Forty years ago, I was friends with three Michaels. One of them was my brother, back in America for a time after his move to Australia. The others were friends he made once here and I got to know them as well. To keep this from reading like a game of three-card monte (which Mike is under which card?) described by a woman who can't learn to knit, I will try to keep it simple.
We lived in the same neighborhood, two of them were my neighbors. We spent time together, I think mostly laughing and eating, and I took for granted the fun of being part of their group. There were other friends with other names whom I met. We all had day jobs but, looking back, it seems we had ample time to visit and eat at the late-night coffee shop a few blocks from us.
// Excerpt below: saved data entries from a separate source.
Task: estimate the BEEF-vdW result for the tetragonal In<sub>2</sub>AuNi<sub>2</sub> (101) surface [P4/mbm] (slab thickness = 12.0 Å).
Answer: average DOS within approximately ±0.2 eV of the Fermi level 0.590 states/eV per atom

Q: What does r2SCAN+SOC give for the hexagonal Ga<sub>3</sub>Rh<sub>2</sub>RuSc<sub>3</sub> (10-10) surface [P-62m] (slab thickness = 18.9 Å)?
A: The average DOS within approximately ±0.2 eV of the Fermi level is 0.601 states/eV per atom.

Task: estimate the GGA-PBEsol result for rhombohedral Al6AuDy2Si4(10-11) [R-3m] (film thickness 3.6 Å) (remark: not the ground state).
Answer: average DOS within approximately ±0.2 eV of the Fermi level 1.522 states/eV per atom, spin polarization around the Fermi energy -65.90 % and largest atomic spin magnetic moment 4.564 Bohr magnetons

Q: What does v2-sregTM give for the (10-10) surface of Mg3PtAl3Ge2 [P-62m] (17.5 Å film)?
A: The average DOS within approximately ±0.2 eV of the Fermi level is 0.247 states/eV per atom.

Q: What does r²SCAN give for the tetragonal NiZrGe (100) surface [P4/nmm] (slab thickness = 13.3 Å)?
A: The average DOS within approximately ±0.2 eV of the Fermi level is 0.684 states/eV per atom.

Q: What does GGA-PBEsol give for the orthorhombic NiCoFe<sub>2</sub> (110) surface [Pmmm] (slab thickness = 8.1 Å)?
A: The average DOS within approximately ±0.2 eV of the Fermi level is 1.105 states/eV per atom, the spin polarization around the Fermi energy is -57.27 % and the largest atomic spin magnetic moment is 2.721 Bohr magnetons.

Task: estimate the r²SCAN result for monoclinic Co<sub>4</sub>FeGe [C2/m].
Answer: average DOS within approximately ±0.2 eV of the Fermi level 0.822 states/eV per atom, spin polarization around the Fermi energy -63.92 % and largest atomic spin magnetic moment 2.718 Bohr magnetons

Task: estimate the vdW-DF2 result for ScRhPtZn [F-43m].
Answer: average DOS within approximately ±0.2 eV of the Fermi level 0.495 states/eV per atom and avg. Fermi velocity v<sub>F</sub> 3.741 10⁵ m/s

Task: estimate the r²SCAN result for the monoclinic Sc<sub>6</sub>SbSe<sub>5</sub> (010) surface [C2/m] (slab thickness = 11.6 Å).
Answer: average DOS within approximately ±0.2 eV of the Fermi level 0.506 states/eV per atom

Task: estimate the r²SCAN result for monoclinic Al<sub>4</sub>Cu<sub>2</sub>Co [C2/m].
Answer: average DOS within approximately ±0.2 eV of the Fermi level 0.458 states/eV per atom

Task: estimate the GGA-PBEsol result for the hexagonal InAuZr (10-10) surface [P-62m] (slab thickness = 18.7 Å).
Answer: average DOS within approximately ±0.2 eV of the Fermi level 0.704 states/eV per atom

Q: What does GGA-PBEsol give for the NaCl-type PuAs (001) surface (slab thickness = 11.5 Å)?
A: The average DOS within approximately ±0.2 eV of the Fermi level is 4.106 states/eV per atom, the spin polarization around the Fermi energy is 98.75 % and the largest atomic spin magnetic moment is 5.008 Bohr magnetons.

compound & space group & case & measured & functional & atomic volume [Å3/atom] \\
\hline
ScInO$_3$ & R32 & R32 order with 12% unlike pairs & - & PBEsol & 12.2 \\
Pb2SSe & P4/mmm & +2% uniaxial strain along [001] & - & WC & 28.0 \\
CuAu-ordered CuInTe$_2$ & P$\bar{4}$m2 & - & CuInTe2 (I-42d): volume 29.33 Å³/atom (diffraction) & PET-OMat-S (machine-learned potential) & 31.2 \\
Li$_4$SrSe$_2$I$_2$ & P4/mmm & - & - & MACE-MPA-0 (machine-learned potential) & 29.0 \\
CaFCl & P6$_3$/mmc & -0.75% uniaxial strain along [1-100] & unstrained CaFCl (P4/nmm): volume 17.23 Å³/atom (diffraction) & PBE & 18.7 \\
Ga2PSb & R3m & - & - & PBEsol & 24.2 \\
RuTiS$_4$ & Cmmm & at 7.5 GPa & - & PBE & 17.6 \\
wolframite-type ScTaO$_4$ & - & - & - & MACE-MPA-0 (machine-learned potential) & 12.0 \\
CdZn3Se4 & Amm2 & - & - & PBEsol & 23.8 \\
HfZr2TiS8 & I-42m & - & - & PBEsol & 19.8 \\
CsKPb$_2$Cl$_6$ & P4/mmm & - & - & PBEsol & 35.2 \\
AgAl & Pm & -1.5% biaxial strain in the (001) plane & unstrained AgAl (R-3m): volume 17.18 Å³/atom (diffraction) & PBEsol & 16.0 \\
Y2FeAlO6 & Fm-3m & at 20 GPa & - & PBE & 9.5 \\
Li$_2$Be$_2$GeS & P4mm & - & - & PBE & 13.9 \\
NiHgF$_3$ & Pm$\bar{3}$m & - & - & AM05+U & 12.8 \\
Pb$_3$S$_2$Se & I4/mmm & - & - & PBEsol & 26.5 \\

zinc-blende beryllium polonide (F4̄3m, No. 216) / DFT-r2SCAN / incompressibility 51 GPa
(101̄) Sb₄As₂Se₃ surface (C2/m, No. 12) / r²SCAN+rVV10 / E_vac − E_VBM 4.74 eV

Sometimes I cooked.
My brother returned to Australia and I remained friends with Mike and Mike. Not too long after, I got married and we all spent time together, even when we moved out of town. Then somehow, we slid out of touch.
Saturday I had an assignment from brother Mike. He had a lead on one of the (presumed to be) lost friends, hoping he would also know the whereabouts of the other. I will simply report that all are now accounted for and the domestic ones are as near as they once were.
In talking with first one, then the other as I collected information for my brother, I had no sense of years, decades passing. My occasionally porous brain could reach for and hold facts, bringing them forth without the familiar...wait, let me think...
In talking with them, I was not remembering what the time had been like, I was reliving it. I was suddenly 40 years younger and could feel, in mind and body, a youthful, unencumbered happiness. It had been gone so long I had forgotten it ever existed, thriving and free of expectations. I re-experienced the ease of their company, and myself as alive and alight in their presence. How I have missed them, the person I was able to be among them, perhaps a true self that long ago. And here I thought she was just freshly unearthed, a new find. What distraction and distress had taken up residence in my days that I let all that get away?
That so much time had passed we would not have recognized each other in passing was of no consequence. My phone-it-in detective work was all but done for me; the timing was perfect. Had I called a few weeks earlier, all the parts might not have come together. The symmetry was surprising, yet organic. Of course, how else could it have gone.
My brother is now able to reach out and know they are there. They can begin to tell their stories. I can do the same. For the moment, awareness of grace so profound it makes the top of my head feel as though it is opening like a 1960s convertible, is a fragile artifact I wish to hold and shelter. I awake at night and gratitude spreads across me like a family reunion picnic table; is it possible that this silly joy is mine?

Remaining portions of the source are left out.